• **Document section**:
--- START ---
An issue for h-adaptation in FreeFem++

Hello,

I’d like to implement h-adaptation on structured grids. I find the mesh quality doesn’t seem to be good when using splitmesh to refine mesh locally, because splitmesh(...) is not based on the partition principle of the longest edge of the grid elements. I wonder if there is any way to improve it.
--- END ---
• **Problem**:
Answer these questions from the forum post about h-adaptation in FreeFem++.
(a) On what kind of grids does the writer want to implement h-adaptation?
(b) On which principle is splitmesh(...) said not to be based?

• **Provided material**:
--- START ---
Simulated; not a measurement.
{"formula": "HgInAlTe4", "space_group": "I-4", "property": "spin–orbit splittings at the band edges", "method": {"name": "r²SCAN with spin–orbit coupling", "program": "dft", "known_error": "In our tests on 11 semiconductors with no atom heavier than tellurium, r²SCAN's split-off energies were typically 5% under the measured ones (in Carrier and Wei, arXiv:cond-mat/0403409), while its gaps are usually too narrow, and its spin splittings have had only one test against measurement (Sakano et al., arXiv:1205.3005)."}, "notes": ["The bands, and so the gap, were made self-consistent with spin–orbit coupling, with no atom moved.", "The remaining notes are on the crystal's structure and ground state.", "The gap in r²SCAN+rVV10 is typically 20 to 30% too narrow, by our tests.", "With spin–orbit coupling a gap in r²SCAN+rVV10 is usually too narrow, so it needn't be nearer the real one than the gap without."], "structure": {"cell": {"a": 6.186, "c": 12.236}, "sites": [["Hg", "2a", 0, 0, 0], ["In", "2c", 0, 0.5, 0.25], ["Al", "2b", 0, 0, 0.5], ["Te", "8g", 0.2089, 0.2609, 0.6329]], "relaxed_in": "r²SCAN+rVV10", "starting_structure": "a calculated one, made by putting other elements into a structure from the Materials Project or the Crystallography Open Database and relaxing it with the learned potential PET-OMat"}, "values": {"r²SCAN_gap_without_the_coupling_eV": 1.45, "r²SCAN_gap_with_the_coupling_eV": 1.19, "valence_top_at": "Γ", "conduction_bottom_at": "Γ", "valence_split_off_energy_eV": 0.79, "valence_spin_splitting_meV": 0, "valence_spin_splitting_coefficient_α_eV_Å": 0.14, "conduction_spin_splitting_meV": 0, "conduction_spin_splitting_coefficient_α_eV_Å": 0.26}, "ground_state": {"method": "r²SCAN+rVV10", "program": "dft", "energy_above_hull_meV_per_atom": 0, "magnetic_order": "none"}, "notes_on_the_results": {"notes": ["Without the coupling, the valence edge at Γ has three levels within 32 meV. With it, the second pair of levels there lies 27 meV lower than the first, and the third 808 meV lower. That fits one threefold level which the crystal field has split, with a split-off energy of 794 meV, though the levels' orbitals weren't examined.", "Without the coupling, the conduction edge isn't a threefold level that lies clear of the other bands, so it gets no split-off energy.", "Spins at the valence edge: the band's two branches lie within 1 meV of each other. Near Γ they part by 2αk, with a linear coefficient α of 0.14 eV Å across [0 0 1] and next to nothing along it. The two branches carry next to no spin.", "Spins at the conduction edge: the band's two branches lie within 1 meV of each other. Near Γ they part by 2αk, with a linear coefficient α of 0.26 eV Å across [0 0 1] and next to nothing along it. The spins turn the opposite way to k as k goes round the point, in Dresselhaus's pattern. Their component along any one axis makes up at most 50% of their squared length, with each direction of k weighted by its splitting squared. Rashba's pattern makes up 0% of the spins' squared length, with the same weights."]}, "run_times": {"this_property": ["r²SCAN single point, 2 runs (7 atoms): 13 s (36 k-points) and 16 s (200 k-points) on 4 vCPUs (Intel Xeon).", "r²SCAN single point with band energies, 2 runs (7 atoms, 36 k-points): 14 s (bands at 24 k-points) and 27 s (bands at 62 k-points) on 4 vCPUs (Intel Xeon).", "r²SCAN+SOC single point with band energies (7 atoms, 36 k-points, with a search for the band edges over many further k-points): 26 s on 16 vCPUs (Intel Xeon).", "Together these used 12 vCPU-minutes."]}}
--- END ---
• **Solution below**:
(a) Structured grids.
(b) The partition principle of the longest edge of the grid elements.